Is the -property compiler flag broken/bad idea?

Adam D. Ruppe destructionator at gmail.com
Wed Jun 5 15:25:20 PDT 2013


On Wednesday, 5 June 2013 at 21:36:26 UTC, Jonathan M Davis wrote:
> Walter and Andrei pretty much consider
> @property to have been a failure and seem to want to get rid of 
> @property and go to pretty much what we had before.

Blah I hope that doesn't happen.

I'm the author of the quoted bit in the OP, and have made my 
hatred of -property well known in the past.

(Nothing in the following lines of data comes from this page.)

A fitted model's guesses for known or invented materials (not first-principles results)

According to ML-r²SCAN, Fe<sub>2</sub>Zn<sub>3</sub> (space group R-3c, rhombohedral) has a plasma frequency of 4.47 eV. At the ML-r²SCAN level, the (213) surface of Y7Ag3 (space group I41md) shows a surface energy of 1.09 J/m². At the ML-r²SCAN level, a (11-1)-oriented KH<sub>2</sub>Cl<sub>3</sub> surface (space group C2/c, monoclinic) shows a surface energy of 0.09 J/m². At the ML-r²SCAN level, Hf<sub>2</sub>Au<sub>2</sub>Al (space group P4mm, tetragonal) shows a predicted band gap of 0.00 eV. At the ML-HSE06 level, P at the Si position in SiSeS (space group P2<sub>1</sub>/c, monoclinic) (remark: further charges may be stable) shows a transition level above valence band (+1/0) of 1.98 eV. At the ML-r²SCAN level, K4ThPu3S8 (space group R-3m) shows a resistivity at 300 K of 107 μΩ cm. According to ML-HSE06 + SOC, Al<sub>0.1875</sub>Ga<sub>0.8125</sub>As<sub>0.6875</sub>P<sub>0.3125</sub>/Al<sub>x</sub>Ga<sub>1−x</sub>As (x = 0.125), coherently strained to (001)-oriented GaAs (remark: this method failed a lab check) has a hole barrier from the first layer into the second of -0.13 eV. According to ML-r2SCAN+rVV10 with HSE06 band edges, wurtzite-structured BeO(10−10) with an Ag(001) overlayer has an electron barrier of 5.08 eV. According to ML-r²SCAN, Ta6TiNi (space group I4/mmm) has an energy of formation of -0.03 eV per atom. At the ML model of a dielectric-dependent hybrid + SOC level, PbZrO<sub>3</sub>/LaScO<sub>3</sub>, coherently strained to (001)-oriented BaSnO<sub>3</sub> (remark: this method failed a lab check) shows a hole barrier from the first layer into the second of 0.78 eV. At the ML-r2SCAN+rVV10 level, P212121 GeF2(101) on F-43m GaP(100), fit 2 (remark: this method failed a lab check) shows a work of separation of 0.76 J/m². According to ML-r2SCAN with HSE06 band edges, α-Ga<sub>2</sub>O<sub>3</sub>(0001) contacted by YPt<sub>3</sub> (remark: this method failed a lab check) has an electron barrier of 0.70 eV. At the ML-r2SCAN+rVV10 level, C<sub>14</sub>H<sub>16</sub>O<sub>4</sub>Se (space group C2/c, monoclinic) shows a hole mass of 8.4 m_e. According to ML-RPBE, the (11-21) surface of MgScZn3Ru2 (space group P3m1) has an adsorption energy of S by RPBE of -2.14 eV. At the ML-r2SCAN+rVV10 level, the (102) surface of TlAlP2 (space group I-42d) shows a surface energy of 0.86 J/m². At the ML-r2SCAN+rVV10 level, Hf4H7CdN3O6Si (space group P-1) shows a bulk modulus of 72 GPa.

Predictions of a model fitted to DFT for materials that may not exist.

Ca2La4Al15Cu15 (C2/m) was studied in ML-DFT-r2SCAN, where its absorption of a small sphere in water (400 to 700 nm) equals 16 μm²/μm³.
Estimates, from a fitted model

Columns: ML-estimated formation energy [eV/atom]; ML-estimated shear modulus G [GPa]; ML-estimated bulk modulus K [gigapascals]; ML-estimated average atomic volume [Å^3]; ML-estimated highest optical phonon frequency [cm⁻¹]
Rb2LaTePdCl5 -1.9, 9.5, 21.6, 31.3, 310
cubic NiLiN (F-43m) -0.26, 45.7, 87, 11.32, 780
LiBaN -0.57, 18.6, 42.6, 20.0, 620
zirconium(IV) bromide (ZrBr4) -1.6, 6.2, 10.6, 33.3, 290
tetragonal YBrO (P4/nmm) -3.3, 27.6, 44.3, 20.1, 530
La5AgO8 -3.3, 51, 114, 16.33, 590
Pd16O7 -0.31, 39.2, 172, 12.89, 490
ReH4S4N -0.27, 7.5, 12.9, 16.23, 2400
Ce0.3La0.7Te1.85 -1.6, 26.4, 56, 31.6, 160
TiGd2O5 -3.7, 65, 132, 14.03, 790
AuCo 0.10, 53, 169, 14.13, 210
dipotassium diselenide (K2Se2) -1.1, 8.7, 18.3, 35.3, 250
cerium diphosphide (CeP2) -1.2, 48.9, 79, 21.4, 380
TeMoO6 -1.5, 76, 69, 12.27, 940
Cd3V2O8 -2.0, 35.6, 100, 12.93, 880
ZrSn -0.69, 51, 105, 22.4, 220
Pt0.97S1.96Sc0.04 -0.41, 34.3, 49.0, 18.48, 360
Al3NdBa2O8 -3.5, 48.0, 97, 15.15, 870
beryllium carbonate (BeCO3) -2.2, 59, 79, 8.94, 1600
Cs0.03Rb0.97ScO2 -3.0, 61, 100, 14.92, 560
PdIr 0.07, 120, 266, 14.26, 200
monoclinic SrAs6 (P2_1/m) -0.34, 18.1, 31.2, 25.5, 280
Hg3TiCs2Br9Cl3 -1.2, 6.3, 13.1, 33.3, 330
YNaRb2Cl6 -2.5, 10.6, 19.8, 29.7, 290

# Predictions of a model fitted to DFT for real and hypothetical materials

[ML-r2SCAN+rVV10] amorphous B0.94Mg0.06O0.96N0.34 (remark: a learned potential made the glass): density = 2.05 g/cm³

Estimates from a network trained on simulations for possibly hypothetical materials (not simulated directly)

crystal & method & remark & E$_{c}$ − E$_{F}$ at the interface [eV] \\
\hline
1L α-In$_{2}$Se$_{3}$ (octahedral In down)/Mo(110) & ML-r2SCAN+rVV10 with HSE06 band edges & this method failed a lab check & 0.2 \\
1L antimonene/NiAl(110) & ML-r2SCAN+rVV10 with HSE06 band edges & this method failed a lab check & 0.7 \\
monolayer ZrNCl on Pt(111) & ML-r2SCAN+rVV10 with HSE06 band edges & this method failed a lab check & 0.6 \\
1L ZrS$_{3}$/Pt(111) & ML-r2SCAN+rVV10 with HSE06 band edges & this method failed a lab check & 0.3 \\
monolayer SnS on Ca2N & ML-r2SCAN+rVV10 with HSE06 band edges & this method failed a lab check & 0.9 \\
1L ZrNCl/In(001) & ML-r2SCAN+rVV10 with HSE06 band edges & this method failed a lab check & 0.2 \\
monolayer h-BN on Ag(100) & ML-r2SCAN+rVV10 with HSE06 band edges & this method failed a lab check & 2.5 \\
1L GaSe/Bi(0001) & ML-r2SCAN+rVV10 with HSE06 band edges & this method failed a lab check & 0.6 \\
monolayer SnS on Pb(110) & ML-r2SCAN+rVV10 with HSE06 band edges & this method failed a lab check & 0.8 \\
1L ZrS$_{3}$/Pd(111) & ML-r2SCAN+rVV10 with HSE06 band edges & this method failed a lab check & 0.4 \\
1L SnS$_{2}$/TaSe$_{2}$ & ML-r2SCAN+rVV10 with HSE06 band edges & this method failed a lab check & 0.7 \\
monolayer WSi2N4 on IrTe2 & ML-r2SCAN+rVV10 with HSE06 band edges & this method failed a lab check & 2.0 \\
1L MoSSe (Se side down)/V(100) & ML-r2SCAN+rVV10 with HSE06 band edges & this method failed a lab check & 1.1 \\
1L WS$_{2}$/VTe$_{2}$ & ML-r2SCAN+rVV10 with HSE06 band edges & this method failed a lab check & 1.1 \\
1L BiOBr/Cd(10-10) & ML-r2SCAN+rVV10 with HSE06 band edges & this method failed a lab check & -0.4 \\
1L WSSe (Se side down)/Sn(100) & ML-r2SCAN+rVV10 with HSE06 band edges & this method failed a lab check & 1.0 \\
# Predictions of a model fitted to DFT for possibly hypothetical materials (not calculations)

Crystal  Symmetry  Case  Method  Result
Mn6Ga2Ge  C2/m  -  ML-r2SCAN  ρ(300 K) 62 uOhm cm
CsIn3S5  P2_1/c, monoclinic  temperature: 300  ML-r2SCAN+rVV10  mean κ_lat at 300 K with no phonon–isotope scattering (r2SCAN phonon BTE) 0.49 W/m-K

Estimates, from a fitted model

ML-estimated band gap energy [electron volts]
AgBi4YbSe8 0.47
ReLi3O5 3.1
In4Zr3Se14 1.1
Tb(AgTe)3 0.60
Mo0.93W0.07S0.28Se1.72 1.6
Cd2Te4GaCu 1.2
Na6Zn(TeO5)2 3.6
CaMg2P2 2.1
CdKGeS3F 3.3
CuTaBrO 1.5
Zn4Li3GeAs5 1.1
GaZr6KCl15 1.4
Ca0.95Ba0.05Te (space group #225) 3.7
Na5PS4F2 3.7
Ti4Er12GeSe12O16 0.60
CdAg2S4Si 2.7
Neural-network predictions.

## Gd6Th5Mg3Sc4Ni2O30 in P-1
ML-r²SCAN results
energy of the next same-spin conduction band above the lowest conduction band: 0.04 eV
{"compound": "Cu2SbAsTe2", "space_group": "Pmn21", "method": "ML-r2SCAN meta-GGA", "resistivity ρ at 300 K [micro-ohm cm]": 59}
{"compound": "CaLa5Se6", "space_group": "R-3", "method": "ML-r2SCAN meta-GGA", "resistivity ρ at 300 K [micro-ohm cm]": 35.8}
{"compound": "ordered W0.75Mo0.25C", "space_group": "P63/mmc, #194", "method": "ML-r2SCAN meta-GGA", "resistivity ρ at 300 K [micro-ohm cm]": 15.0}
{"compound": "YMn2Co2SiC", "space_group": "Cmcm", "method": "ML-r2SCAN meta-GGA", "resistivity ρ at 300 K [micro-ohm cm]": 67}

But, I probably wouldn't even loathe -property so much if it 
actually *worked*, that is, solved the problem(s) that led to 
@property's introduction in the first place:

1) returning especially callables (property_name() should call 
the return value, not the function)

2) ambiguous type/reference given function_name (is 
typeof(property_name) the type of the function or the type of the 
return value? For @properties, I say it should be the latter, for 
other functions, the former)

3) prop += 5 and friends


When -property first came out, I was actually kinda excited for 
it. Finally, my JavascriptObject code could work as intended! 
Sure, it'd be a hassle to fix stuff like my dom.d code that uses 
optional parens a lot, but it'd be worth it if that dynamic type 
code worked correctly.

...Then I tried it, and it fixed nothing. So when it broke dom.d 
even more than I thought, and the years passed, yes it has been 
years now, and it still fixed nothing, it just became completely 
dead to me.


BUT, and this is important, items #1, #2, and #3 are *still* 
problems! That's what @property can and should fix. Throwing it 
away entirely is a step in the wrong direction.